DIRECTIONS FOR THIS TASK = According to the text on Maoye's initial public offering, on what date is trading in the company's shares expected to begin?

Maoye International Holdings, a department store chain with a strong presence in Shenzhen and Sichuan, plans to raise as much as HK$7 billion from its initial public offering in Hong Kong to fund further expansion.

The listing candidate, which owns 15 mid-range to high-end department stores, plans to issue 1.25 billion new shares, or 25 per cent of its enlarged capital, at an indicative price range of HK$4.35 to HK$5.65 per share, according to a sales document distributed to fund managers.

The indicative price range represents a relatively low price-earnings ratio of 30 times to 39 times forecast for this financial year by sponsor Goldman Sachs, said Yiu Chin, a director of financial analysis at Altruist Financial Group.

By contrast, Parkson Retail Group, a top mainland retailer, trades at an estimated ratio of 63.69 times, according to Bloomberg.

Maoye is among the first batch of companies to go public in Hong Kong this year.

'There is a trend for more funds to show interest in stocks that are less affected by the US stock market or the mainland's austerity measures, such as those related to domestic consumption,' said Ricky Tam Siu-hing, a director at Champlus Asset Management.

'But retail investors still have a wait-and-see attitude towards new offerings and they will only subscribe to offerings by leading players.'

Several mainland department store operators and retailers are planning to raise capital in Hong Kong.

Grand Ocean Department Stores is seeking to raise HK$2 billion selling new shares, while PCD Stores, which delayed its listing from last month, intends to raise up to HK$3.9 billion.

Maoye's offering will take place from January 18 to 23, while share trading is expected to begin on February 1.

Goldman Sachs is the sole bookrunner while BOC International and BNP Paribas are the joint lead managers.

Having opened the first Maoye Department Store in Shenzhen 11 years ago, the group now owns 15 stores with a total gross floor area of more than 478,141 square metres.

Among these outlets, six have a gross floor area of more than 40,000 square metres each, eight trade as Maoye and seven are under the Chengshang brand.

SOURCE INFORMATION =
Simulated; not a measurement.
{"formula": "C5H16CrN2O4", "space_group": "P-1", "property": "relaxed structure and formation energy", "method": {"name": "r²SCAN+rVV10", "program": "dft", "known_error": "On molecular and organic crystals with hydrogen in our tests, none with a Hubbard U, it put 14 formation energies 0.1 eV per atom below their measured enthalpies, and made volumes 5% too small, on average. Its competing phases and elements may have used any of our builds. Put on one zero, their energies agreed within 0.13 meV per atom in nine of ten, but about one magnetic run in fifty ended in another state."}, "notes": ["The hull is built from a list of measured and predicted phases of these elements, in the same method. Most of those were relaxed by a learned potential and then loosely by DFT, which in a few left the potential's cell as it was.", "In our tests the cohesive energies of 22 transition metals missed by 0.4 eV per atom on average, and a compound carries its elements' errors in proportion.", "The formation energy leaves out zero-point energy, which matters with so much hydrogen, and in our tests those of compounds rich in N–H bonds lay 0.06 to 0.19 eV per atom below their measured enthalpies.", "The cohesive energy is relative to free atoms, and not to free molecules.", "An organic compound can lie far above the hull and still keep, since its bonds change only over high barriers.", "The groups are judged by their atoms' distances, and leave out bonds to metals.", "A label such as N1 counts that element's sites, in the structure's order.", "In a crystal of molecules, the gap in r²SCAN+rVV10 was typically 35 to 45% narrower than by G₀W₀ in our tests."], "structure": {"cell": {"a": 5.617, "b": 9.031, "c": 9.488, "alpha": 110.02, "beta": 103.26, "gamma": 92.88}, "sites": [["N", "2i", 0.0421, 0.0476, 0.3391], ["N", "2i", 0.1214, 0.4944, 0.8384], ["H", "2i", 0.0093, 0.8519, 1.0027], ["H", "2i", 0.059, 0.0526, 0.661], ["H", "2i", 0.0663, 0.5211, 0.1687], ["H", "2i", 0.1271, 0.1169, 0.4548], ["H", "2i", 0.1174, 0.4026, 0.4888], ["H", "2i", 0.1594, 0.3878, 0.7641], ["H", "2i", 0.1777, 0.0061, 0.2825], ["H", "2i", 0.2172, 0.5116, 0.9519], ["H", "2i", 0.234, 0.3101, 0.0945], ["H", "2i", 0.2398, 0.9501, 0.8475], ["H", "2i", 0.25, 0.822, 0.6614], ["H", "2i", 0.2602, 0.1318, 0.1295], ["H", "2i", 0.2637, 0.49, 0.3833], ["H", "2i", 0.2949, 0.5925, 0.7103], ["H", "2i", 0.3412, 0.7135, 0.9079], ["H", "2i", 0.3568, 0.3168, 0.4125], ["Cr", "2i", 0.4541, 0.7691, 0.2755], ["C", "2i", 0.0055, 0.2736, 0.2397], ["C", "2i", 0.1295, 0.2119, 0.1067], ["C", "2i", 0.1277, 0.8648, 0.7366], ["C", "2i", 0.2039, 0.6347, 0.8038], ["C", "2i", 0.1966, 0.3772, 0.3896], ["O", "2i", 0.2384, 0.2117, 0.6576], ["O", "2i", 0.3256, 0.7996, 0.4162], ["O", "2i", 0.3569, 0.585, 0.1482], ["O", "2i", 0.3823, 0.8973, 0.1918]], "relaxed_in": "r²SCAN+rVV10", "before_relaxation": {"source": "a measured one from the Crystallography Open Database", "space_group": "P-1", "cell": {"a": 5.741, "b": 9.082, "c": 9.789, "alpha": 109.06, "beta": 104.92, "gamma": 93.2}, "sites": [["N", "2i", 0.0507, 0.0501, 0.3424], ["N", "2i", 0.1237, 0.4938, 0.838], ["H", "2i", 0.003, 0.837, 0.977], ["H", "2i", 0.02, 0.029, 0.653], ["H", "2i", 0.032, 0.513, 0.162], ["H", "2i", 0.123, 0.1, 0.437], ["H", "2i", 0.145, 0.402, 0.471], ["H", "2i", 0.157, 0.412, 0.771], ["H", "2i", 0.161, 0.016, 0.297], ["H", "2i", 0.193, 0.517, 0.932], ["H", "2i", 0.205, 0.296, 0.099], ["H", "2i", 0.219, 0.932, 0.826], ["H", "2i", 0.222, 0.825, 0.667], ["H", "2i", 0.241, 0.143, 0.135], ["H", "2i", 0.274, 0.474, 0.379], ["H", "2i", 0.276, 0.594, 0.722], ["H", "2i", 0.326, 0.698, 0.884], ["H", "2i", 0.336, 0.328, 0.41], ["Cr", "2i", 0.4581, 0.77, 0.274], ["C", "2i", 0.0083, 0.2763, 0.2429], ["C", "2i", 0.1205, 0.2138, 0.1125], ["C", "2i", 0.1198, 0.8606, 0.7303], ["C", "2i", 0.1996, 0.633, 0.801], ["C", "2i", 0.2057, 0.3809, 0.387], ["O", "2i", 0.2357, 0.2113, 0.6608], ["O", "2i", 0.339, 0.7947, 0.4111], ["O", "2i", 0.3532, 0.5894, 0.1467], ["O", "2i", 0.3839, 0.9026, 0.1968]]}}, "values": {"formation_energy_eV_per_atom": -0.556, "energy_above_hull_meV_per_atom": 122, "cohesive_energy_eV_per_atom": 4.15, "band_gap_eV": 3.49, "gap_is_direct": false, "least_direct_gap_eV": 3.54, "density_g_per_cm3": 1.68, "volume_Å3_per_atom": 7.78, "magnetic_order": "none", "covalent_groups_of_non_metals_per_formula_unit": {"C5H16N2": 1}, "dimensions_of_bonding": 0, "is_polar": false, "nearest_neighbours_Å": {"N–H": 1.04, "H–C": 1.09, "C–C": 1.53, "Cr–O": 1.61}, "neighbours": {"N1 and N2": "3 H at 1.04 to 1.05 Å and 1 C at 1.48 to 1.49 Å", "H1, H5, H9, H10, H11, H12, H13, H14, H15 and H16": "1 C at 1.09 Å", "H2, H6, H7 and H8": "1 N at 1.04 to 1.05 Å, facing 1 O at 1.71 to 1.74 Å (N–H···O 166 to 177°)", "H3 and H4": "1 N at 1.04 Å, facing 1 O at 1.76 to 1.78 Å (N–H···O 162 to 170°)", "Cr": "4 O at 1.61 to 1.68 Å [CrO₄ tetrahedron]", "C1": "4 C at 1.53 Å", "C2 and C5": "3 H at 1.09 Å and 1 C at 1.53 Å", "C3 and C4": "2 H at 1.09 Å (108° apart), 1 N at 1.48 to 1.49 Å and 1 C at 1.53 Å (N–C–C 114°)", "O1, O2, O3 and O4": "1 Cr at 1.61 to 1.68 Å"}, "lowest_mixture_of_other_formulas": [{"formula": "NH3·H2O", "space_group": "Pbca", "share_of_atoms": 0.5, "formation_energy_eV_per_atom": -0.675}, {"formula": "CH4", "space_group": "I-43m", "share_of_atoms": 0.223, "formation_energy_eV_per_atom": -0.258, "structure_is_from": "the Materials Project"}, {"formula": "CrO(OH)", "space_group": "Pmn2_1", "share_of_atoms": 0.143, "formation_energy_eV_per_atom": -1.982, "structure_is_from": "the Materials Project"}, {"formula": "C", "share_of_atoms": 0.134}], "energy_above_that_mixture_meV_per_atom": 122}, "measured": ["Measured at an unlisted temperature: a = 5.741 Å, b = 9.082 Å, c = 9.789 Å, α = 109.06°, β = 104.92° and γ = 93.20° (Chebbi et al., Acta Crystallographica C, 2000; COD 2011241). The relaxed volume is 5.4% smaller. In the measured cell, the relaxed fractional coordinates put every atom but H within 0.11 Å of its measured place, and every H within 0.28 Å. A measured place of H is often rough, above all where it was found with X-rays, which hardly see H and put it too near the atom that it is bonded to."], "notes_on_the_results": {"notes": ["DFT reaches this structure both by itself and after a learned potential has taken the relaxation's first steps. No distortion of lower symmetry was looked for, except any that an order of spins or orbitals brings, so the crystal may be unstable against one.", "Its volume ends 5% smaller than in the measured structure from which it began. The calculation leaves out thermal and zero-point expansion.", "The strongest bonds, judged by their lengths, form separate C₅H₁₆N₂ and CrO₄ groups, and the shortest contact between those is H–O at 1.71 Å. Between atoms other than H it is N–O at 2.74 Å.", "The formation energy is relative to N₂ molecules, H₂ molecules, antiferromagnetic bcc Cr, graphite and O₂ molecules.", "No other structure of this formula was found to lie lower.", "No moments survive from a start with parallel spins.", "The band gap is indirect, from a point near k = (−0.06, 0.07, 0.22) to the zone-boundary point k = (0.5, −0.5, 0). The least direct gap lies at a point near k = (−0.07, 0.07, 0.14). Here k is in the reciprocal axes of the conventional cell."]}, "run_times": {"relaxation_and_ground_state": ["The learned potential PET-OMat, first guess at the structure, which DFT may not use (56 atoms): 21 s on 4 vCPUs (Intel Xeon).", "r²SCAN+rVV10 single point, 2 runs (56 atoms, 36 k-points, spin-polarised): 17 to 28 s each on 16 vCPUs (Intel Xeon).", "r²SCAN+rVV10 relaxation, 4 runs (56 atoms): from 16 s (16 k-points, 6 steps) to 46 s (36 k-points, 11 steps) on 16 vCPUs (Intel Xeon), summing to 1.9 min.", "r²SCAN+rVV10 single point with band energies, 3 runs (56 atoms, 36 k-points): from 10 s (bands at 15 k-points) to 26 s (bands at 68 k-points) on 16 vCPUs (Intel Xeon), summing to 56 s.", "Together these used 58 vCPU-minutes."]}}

--

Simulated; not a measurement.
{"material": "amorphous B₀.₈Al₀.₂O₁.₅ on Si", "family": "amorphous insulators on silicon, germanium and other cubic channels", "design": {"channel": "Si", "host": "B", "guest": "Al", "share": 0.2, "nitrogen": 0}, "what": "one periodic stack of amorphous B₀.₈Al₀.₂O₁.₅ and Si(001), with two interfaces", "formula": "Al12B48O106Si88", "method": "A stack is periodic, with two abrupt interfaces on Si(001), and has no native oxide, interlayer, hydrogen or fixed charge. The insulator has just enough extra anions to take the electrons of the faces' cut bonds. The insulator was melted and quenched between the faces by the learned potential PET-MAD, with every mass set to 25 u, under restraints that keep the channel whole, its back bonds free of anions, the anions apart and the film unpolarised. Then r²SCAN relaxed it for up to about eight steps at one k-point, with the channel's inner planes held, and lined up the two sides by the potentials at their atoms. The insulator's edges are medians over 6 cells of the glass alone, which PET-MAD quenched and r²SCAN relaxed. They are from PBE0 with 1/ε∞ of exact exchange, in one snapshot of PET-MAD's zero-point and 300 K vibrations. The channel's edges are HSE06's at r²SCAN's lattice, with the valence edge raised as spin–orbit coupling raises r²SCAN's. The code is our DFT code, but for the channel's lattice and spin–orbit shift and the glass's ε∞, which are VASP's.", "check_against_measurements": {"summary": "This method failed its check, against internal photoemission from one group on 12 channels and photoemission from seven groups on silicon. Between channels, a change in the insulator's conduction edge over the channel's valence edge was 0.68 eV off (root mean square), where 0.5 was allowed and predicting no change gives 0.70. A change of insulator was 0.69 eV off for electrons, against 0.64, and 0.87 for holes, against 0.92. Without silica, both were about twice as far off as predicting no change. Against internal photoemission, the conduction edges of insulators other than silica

WRITTEN ANSWER = February 1.